Skip to content

Are the U.S. and Royal Navies Merging?

The U.S. and Royal Navies appear to be moving in the direction of a merger. U.S. Chief of Naval Operations Adm. Michael Gilday, and the head of the Royal Navy, First Sea Lord Adm. Tony Radakin intend to “sign a future integrated warfighting statement of intent that sets a cooperative vision for interchangeability,” Gilday announced at the virtual Atlantic Future Forum, being held onboard the RN’s new aircraft carrier Queen Elizabeth, Defense News reported yesterday.
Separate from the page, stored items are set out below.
PET-OMat-S (machine-learned potential) predicts that Co$_4$Ir$_3$ (R3m) has an incompressibility of 230 GPa.
Experimentally, AlScO3 (GdFeO3-type perovskite, Pnma) has a bulk modulus of 218 GPa (isothermal, from high-pressure compression). hybrid DFT (HSE06) gives AlScO$_3$ (P2$_1$/m) an incompressibility of 161 GPa.
DFT (r2SCAN) gives WTi$_2$P$_2$ (P4/mbm) an incompressibility of 188 GPa.
DFT-PBEsol gives Pb$_3$STe$_2$ (P$\bar{3}$m1) an incompressibility of 49 GPa.
PET-OMAD-S (machine-learned potential) gives NaHSe (Cc) an incompressibility of 13 GPa.
hybrid DFT (HSE06) gives Os$_2$Sc (Fd$\bar{3}$m) an incompressibility of 258 GPa.
DFT (LDA) gives Li$_2$MgSiS$_4$ (I$\bar{4}$2m) an incompressibility of 49 GPa.
vdW-DF3-opt1 predicts that ScBiO4 (Cmmm) has an incompressibility of 158 GPa.
DFT (r2SCAN) gives Cu$_2$Nb$_5$ (I4/mmm) an incompressibility of 172 GPa.
rev-vdW-DF2 gives NaCaTlSi (F-43m) an incompressibility of 36 GPa.
rVV10 predicts that Sn3Cl8 (P21/c) has an incompressibility of 20 GPa.
rVV10 gives Pb$_2$GeBr$_6$ (R$\bar{3}$m) an incompressibility of 19 GPa.
PET-OMat-S (machine-learned potential) predicts that Hf$_3$In$_2$N$_4$ (P$\bar{3}$m1) has an incompressibility of 135 GPa.
PET-OMat-S (machine-learned potential) gives Cu$_2$Ni$_9$Fe (P4/mmm) an incompressibility of 188 GPa.
r2SCAN+D3(BJ) predicts that W2SSeTe2 (P3m1) has an incompressibility of 49 GPa.
DFT-PBEsol predicts that Au$_2$AgK$_2$FrAs$_2$ (C2/m) has an incompressibility of 26 GPa.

{"compound": "gas-phase dissociation MoCl(NMe2) → Mo(NMe2) + Cl", "method": "ωB97M-V//ωB97X-D3(BJ)", "remark": "not checked against measurements", "bond dissociation energy at 0 K [eV]": 4.59}
{"compound": "reaction TaO(OH)2(g) → TaO(OH)(g) + OH(g)", "method": "r2SCAN-D4//ωB97X-D3(BJ)", "remark": "not checked against measurements", "bond dissociation energy at 0 K [eV]": 5.59}
{"compound": "reaction OAc(g) → CO2(g) + CH3(g)", "system": "parent molecule: the neutral radical of the acetato ligand", "method": "PBE0-D3(BJ)//ωB97X-D3(BJ)", "remark": "not checked against measurements", "bond dissociation energy at 0 K [eV]": -0.44}
{"compound": "ZrH2 → ZrH + H (gas phase)", "method": "PBE0-D3(BJ)//ωB97X-D3(BJ)", "remark": "not checked against measurements; a ground state's spin is unsure", "bond dissociation energy at 0 K [eV]": 2.86}
{"compound": "gas-phase dissociation SiEt → Si + C2H5", "method": "B2GP-PLYP-D3(BJ)//ωB97X-D3(BJ)", "remark": "not checked against measurements", "bond dissociation energy at 0 K [eV]": 2.73}
{"compound": "gas-phase dissociation ZrCl2(NEtMe) → ZrCl2 + NEtMe", "method": "PBE0-D3(BJ)//ωB97X-D3(BJ)", "remark": "not checked against measurements", "bond dissociation energy at 0 K [eV]": 4.00}
{"compound": "reaction V(SH)2(g) → V(SH)(g) + SH(g)", "method": "r2SCAN-D4//ωB97X-D3(BJ)", "remark": "not checked against measurements", "bond dissociation energy at 0 K [eV]": 3.33}
{"compound": "the gas-phase dissociation Cu(acac)(NH3) → Cu(NH3) + acac", "system": "acac: acetylacetonato", "method": "ωB97M-V//ωB97X-D3(BJ)", "remark": "not checked against measurements", "bond dissociation energy at 0 K [eV]": 4.05}
{"compound": "gas-phase dissociation InF3(SMe2) → InF2(SMe2) + F", "method": "B2GP-PLYP-D3(BJ)//ωB97X-D3(BJ)", "remark": "not checked against measurements", "bond dissociation energy at 0 K [eV]": 4.68}
{"compound": "reaction InCl(OH)(g) → InCl(g) + OH(g)", "method": "PBE0-D3(BJ)//ωB97X-D3(BJ)", "remark": "not checked against measurements", "bond dissociation energy at 0 K [eV]": 1.60}
{"compound": "the gas-phase dissociation SiH2(OH2) → SiH(OH2) + H", "method": "PBE0-D3(BJ)//ωB97X-D3(BJ)", "remark": "not checked against measurements", "bond dissociation energy at 0 K [eV]": 3.13}
{"compound": "CuHF → CuH + F (gas phase)", "method": "CCSD(T)//ωB97X-D3(BJ)", "remark": "not checked against measurements", "bond dissociation energy at 0 K [eV]": 3.32}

## Zr8Ru2N5(10-10) in #164
r2SCAN meta-GGA results
surface energy: 1.71 J/m²

## WMoSe2S2(11-28) in #187
r2SCAN+rVV10 results
surface energy: 1.19 J/m²

## Ga16As15I in P3m1, (01-11) surface
r2SCAN meta-GGA results
surface energy: 0.63 J/m²

## Ag2BeSnSe4(102) in #82
r2SCAN+rVV10 results
surface energy: 0.56 J/m²

## AcTe3 in Cmcm, (010) surface
r2SCAN+rVV10 results
surface energy: 0.17 J/m²

## ZrVCu4(111) in #216
r2SCAN meta-GGA results
surface energy: 1.85 J/m²

## ordered Sn0.1Ge0.9(341) in #82
r2SCAN+rVV10 results
surface energy: 1.22 J/m²

## V3Ni9Cu3Zn(001) in #11, no spin
r2SCAN meta-GGA results
surface energy: 1.43 J/m²

## RhPdIn2(111) in #225
r2SCAN meta-GGA results
surface energy: 1.10 J/m²

## MgAl2Se4(101) in #82
r2SCAN+rVV10 results
remark: may be polar
surface energy: 0.68 J/m²

## A15 Mo3Al in Pm-3n, (211) surface
DFT (PBEsol) results
surface energy: 3.19 J/m²

## Ca5Sn2Te8(001) in #71
r2SCAN meta-GGA results
surface energy: 0.29 J/m²

## Mg3V7C8 in I4/m, (100) surface
r2SCAN meta-GGA results
surface energy: 1.82 J/m²

## Co2RuAl3(10-12) in #164, no spin
r2SCAN meta-GGA results
surface energy: 2.56 J/m²

## La3GaSe6(021) in #36
r2SCAN+rVV10 results
surface energy: 0.60 J/m²

## NbTeBr(401) in #12
r2SCAN+D4 results
surface energy: 0.20 J/m²

## ordered Bi2Te2.5S0.5(010) in #8
r2SCAN+rVV10 results
surface energy: 0.57 J/m²

## CaHgMo2O8(100) in #82
r2SCAN meta-GGA results
surface energy: 0.80 J/m²

## Ni2Pt3(001) in #139
r2SCAN meta-GGA results
surface energy: 1.79 J/m²

## MnTa3S6(0001) in #193
r2SCAN+rVV10 results
surface energy: 0.80 J/m²

## Ca2RhH6(210) in #225
r2SCAN meta-GGA results
surface energy: 0.76 J/m²

## Ti2Ir2SnTe(100) in #122
r2SCAN meta-GGA results
remark: may be polar
surface energy: 1.92 J/m²

## KPt4Ge12(110) in #204
r2SCAN meta-GGA results
surface energy: 0.88 J/m²

## K3BiTe3(201) in #198
r2SCAN+rVV10 results
surface energy: 0.36 J/m²

## ZrInAl2(101) in #139
r2SCAN meta-GGA results
surface energy: 1.35 J/m²

## TaMo5N9 in Cm, (023) surface
r2SCAN meta-GGA results
surface energy: 2.02 J/m²

## Ti2IrBe(221) in #225
r2SCAN meta-GGA results
surface energy: 2.01 J/m²

## Ca2AgReO6(011) in #14
r2SCAN meta-GGA results
surface energy: 0.76 J/m²

## CaMgTe2(10-14) in #166
r2SCAN+rVV10 results
surface energy: 0.42 J/m²

## ThB4O8(111) in #15
r2SCAN meta-GGA results
surface energy: 1.00 J/m²

## MgHf3N4 in P63/mmc, (0001) surface
r2SCAN meta-GGA results
surface energy: 2.10 J/m²

## Ca2ScGaO5(001) in #62
r2SCAN meta-GGA results
surface energy: 1.25 J/m²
Computed values

## NaFeAs (P4/nmm)
GGA-PBEsol results
volume: 17.1 Å³ per atom

## zinc silicon nitride (ZnSiN₂) (R3m)
GGA-PBEsol results
remark: doubtful
static dielectric constant: 10.7

## Cd2ZnS3 (I-4m2)
GGA-PBEsol results
volume: 22.8 Å³ per atom

## fluorite-type silica (Fm-3m)
MACE-MPA-0 (machine-learned potential) results
energy relative to the rutile structure: 953.0 meV/atom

Calculated properties

compound  space group  system  theory  remark  result  lab value
Ba2SrSb2  P-3m1  -  PET-MAD-S 1.6 (machine-learned potential)  -  formation enthalpy -1.27 eV atom⁻¹  -
monoclinic Ba6 Co1 Ge3 Ni2  Cm  -  PBEsol+DMFT  -  largest long-lived d-shell local moment in the paramagnetic state 0.552 μ_B; largest unscreened (instantaneous) d-shell local moment 1.422 μ_B; m*/m_band 1.297  -
tetragonal Hf1 O4 Si1  I4_1/amd  ε_[110] = -1%, uniaxial  r2SCAN  -  cell length a 6.569 Å; lattice parameter c 5.979 Å; density 6.967 g/cm³; mean nearest-neighbour distance 1.704 Å; shortest bond length from O to its first coordination sphere 1.622 Å; longest center-to-vertex distance in the O coordination polyhedron 1.622 Å  unstrained Hf1 O4 Si1 (tetragonal, I41/amd): density = 7 g/cm³ (298 K); unstrained Hf1 O4 Si1 (zircon type (hafnon), I41/amd): a = 6.573 Å (synthetic)
Rb2CaMgF6  Fm-3m  -  HSE06  -  computed minimum direct band gap 9.222 eV  -
tetragonal Fe1 Sn4  I4/mmm  -  optPBE-vdW  -  density of states N(E) averaged over approximately E_F ± 0.4 eV 0.701 states/eV per atom  -
orthorhombic O4 Zn2 Zr1  Imma  -  SevenNet-0 (machine-learned potential)  -  min. optical phonon freq. at Γ (imag. as negative) 49.13 cm-1  -
V5Au  Cmmm  -  HISS  without LO-TO splitting  ω_max(Γ) 335 cm-1  -
trigonal Al2 As3 Ga1  P3m1  (10-10) in-plane biaxial strain of -1%  PBEsol  -  V/N 22.5 Å³ per atom  -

Simulation summary

1. V_O near the m-HfO2(001)/a-SiO2 interface, 3.4 Å from interface 1 in a-SiO2, coordinated by 2 Si: HISS (remark: one site in one model; a metastable level in HSE06; the same calculation in HSE06 missed its lab check) E(+2/+1) − Ev, m-HfO2 3.20 eV, E(+1/0) − Ev, m-HfO2 2.75 eV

Calculated properties

According to r2SCAN, TiFeIrAl intermetallic (space group F-43m, #216) (at T = 600 K) has a frequency below which heat is carried in 100 nm grains (50%) of 113 cm-1 and a frequency below which heat is carried in 100 nm grains (90%) of 302 cm-1.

Formula	Space group	Case	Method	Result
SrPdNiSi5	Imm2	on the lattice of SrPdNiGa5	MGGAC	electronic density of states near the Fermi level (within about 0.2 eV) 0.328 states/eV per atom
orthorhombic SnSc2Sb	Cmcm	-	DFT (r2SCAN)	electronic density of states near the Fermi level (within about 0.2 eV) 0.371 states/eV per atom; arithmetic mean of the Voigt and Reuss shear moduli 37.31 GPa; Hill-averaged Young's modulus 95.31 GPa; Poisson's ratio νH in the Hill approximation 0.277; longitudinal wave speed cL in a polycrystal 4.666 km s⁻¹; polycrystalline shear wave velocity 2.591 km s⁻¹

* CaZn2O3 [P31m]: r2SCAN meta-GGA mass density 4.489 g/cm^3, average nearest-neighbor distance 2.001 angstrom, cell parameter a 5.930 angstrom, c-axis lattice parameter 5.316 angstrom, Ca-site bond length averaged over the 4 nearest neighbours 2.200 angstrom
* tetragonal Ag3BiS4 [I-42m], at the lattice parameters of Ag3BiSe4: HSE06 hybrid DFT (remark: doubtful) calculated energy band gap 0.41 eV
* monoclinic RbK2InCl4 [P2/m], biaxial ε∥ = +1.5%, (001) plane: r2SCAN meta-GGA longest In bond length in the first coordination shell 3.246 angstrom, εzz (z normal to the (001) plane) -1.880 %
* rhombohedral HfSeH2 [R-3m], biaxial ε∥ = -3%, (0001) plane: r²SCAN+rVV10 strain energy Es 20.19 meV atom⁻¹, ⟨σ∥⟩ (tension positive) -8.840 GPa
* orthorhombic lithium tetraselenophosphate [Pmn21], at 3 GPa: evGW0@r²SCAN calculated energy band gap 3.66 eV
* cubic Pd3Si [Pm-3m]: MACE-MPA-0 (machine-learned potential) bulk modulus B0 185 GPa
* monoclinic YMoO4 [C2/c]: MACE-MPA-0 (machine-learned potential) bulk modulus B0 144 GPa
* triclinic ordered In0.5Al0.5S [P-1]: r2SCAN meta-GGA formation energy per atom -0.98 eV per atom
* hexagonal W2C3 [P63/mmc]: HSE06+D3(BJ) N(E) within ~0.2 eV of EF 0.123 states/eV per atom
* Li4SSe [P4/mmm]: PET-MAD-S 1.6 (machine-learned potential) G_Hill 31.81 GPa, Hill-averaged Young's modulus 74.24 GPa, elastic modulus C11 80.13 GPa, elastic modulus C12 13.87 GPa, elastic modulus C13 17.15 GPa, elastic modulus C33 77.79 GPa
* KLiMgSe2 [I-4m2]: TM formation energy per atom -1.31 eV per atom
* cubic BaCrO3 [Pm-3m], at the lattice parameters of BaMoO3: r2SCAN meta-GGA (remark: without LO-TO splitting) highest optical phonon frequency at Γ 414 cm^-1
* BaCa2P2 [P-3m1], +3% uniaxial strain along [11-20], other dimensions held: DFT-LDA strain energy Es 5.884 meV atom⁻¹, uniaxial stress (+ tensile, − compressive) 2.240 GPa
* orthorhombic ScCoC2 [Amm2]: DFT (PBEsol) formation energy per atom -0.41 eV per atom
* monoclinic SnGe5P6 [Cm]: r²SCAN+D3(BJ) mass density 4.114 g/cm^3, average nearest-neighbor distance 2.355 angstrom, cell parameter a 6.362 angstrom, b 11.02 angstrom, c-axis lattice parameter 7.974 angstrom, lattice angle β of the conventional cell 105.4 deg
* orthorhombic TaCo3 [Fmmm]: DFT (PBEsol) (remark: doubtful: it relaxed to a cell whose proportions differ from the given one's by over 8%) N(E) within ~0.4 eV of EF 1.209 states/eV per atom, spin polarisation near the Fermi level -28.43 %, maximum local spin moment 0.907 Bohr magnetons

Computed values

r2SCAN predicts that L12 TiRh3 has an atomic volume of 13.9 Å³/atom. Experiment gives it a volume of 13.96 Å³/atom (diffraction).
PBEsol gives 2H-SiC (at 1.5 gigapascals) an atomic volume of 10.3 Å³/atom. In experiments on SiC (P63mc) at ambient pressure, the volume is 10.34 Å³/atom (diffraction).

First-principles data

BaTiO3 (barium titanate) in Amm2, no. 38
functional: HSE06
calculated E_g^dir: 3.789 eV
lab value: BaTiO3 (tetragonal, P4mm): smallest direct gap 3.13 eV (single crystal, 298 K, from k^2 extrapolation, optical absorption edge)

NaC (sodium carbide) in I41/acd, no. 142
functional: LDA
calculated E_g^dir: 3.325 eV

ScInN2 in P-3m1, no. 164, uniaxial strain ∥ [0001]: +1.2%
functional: LDA
calculated E_g^dir: 0.984 eV

GeSi3 in P2/m, +0.5% uniaxial strain along [100]
functional: HSE06@PBE
calculated E_g^dir: 0.989 eV

In4Se3S in P3m1, no. 156, (0001) in-plane biaxial strain of +1%
functional: PBEsol+D3(BJ)
calculated E_g^dir: 0.188 eV

InGaS2, sheet, -3% biaxial strain in its plane
functional: HSE06@PBE
calculated E_g^dir: 3.376 eV

cubic cadmium fluoride
functional: PBE+D3(BJ)
calculated E_g^dir: 3.454 eV
lab value: smallest direct gap 8.4 eV

SnCdSe2 in R3m
functional: GLLB-SC
calculated E_g^dir: 2.002 eV

Sn2ZrTiO6 in P4/mmm, no. 123
functional: PBE0
calculated E_g^dir: 2.904 eV

La2YAl3O9 in Cmmm, no. 65
functional: HSE06@PBE
calculated E_g^dir: 5.258 eV

Pb2ZrSnO6 in Amm2, no. 38
functional: PBE0@PBE
calculated E_g^dir: 4.321 eV

alpha-tungsten trioxide in P4/nmm, no. 129
functional: rev-vdW-DF2
calculated E_g^dir: 0.549 eV
lab value: WO3 (P21/c): smallest direct gap 3.5 eV (direct optical gap, photoelectrochemical)

MgSn2O3 in P3m1, no. 156
functional: revTPSS
calculated E_g^dir: 0.522 eV

HfPtSSe3, freestanding sheet
functional: PBEsol
calculated E_g^dir: 0.809 eV

BiScO3 in I4/mcm
functional: r2SCAN
calculated E_g^dir: 1.651 eV

SnSi5C6 in Cm, no. 8, (001) in-plane biaxial strain of -3%, no out-of-plane cell relaxation
functional: HSE06@PBE
calculated E_g^dir: 2.389 eV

The word “interchangeability” is the new buzzword for joint operational capability, replacing the long standard “interoperability.” The old word indicated that military systems of different countries had to be able to talk to each other and otherwise be compatible, but now something else is coming along.

“We will synchronize pioneering capabilities, strengthen operating concepts and focus our collective efforts to deliver combined sea power together,” Gilday said. “By organizing our cooperation on carrier strike, underwater superiority, navy and marine integration and doubling down on future war fighting like unmanned and artificial intelligence, we will remain on the leading edge of great power competition.”

One indication of this “interchangeability” is the deployment of a U.S. Marine squadron of F-35B stealth fighters aboard the Queen Elizabeth. “Throughout our careers we have had a drive for interoperability with allies, but increasingly it feels to us that bar has to be raised,” he said, referring to the Marine jets aboard the British carrier. “That is an obvious example of interchangeability,” he said. “So, we are trying to drive a new standard. Partly to drive all of us to strengthen our interoperability but to go even higher and recognize that interchangeability is going to be an even stronger feature in the future.”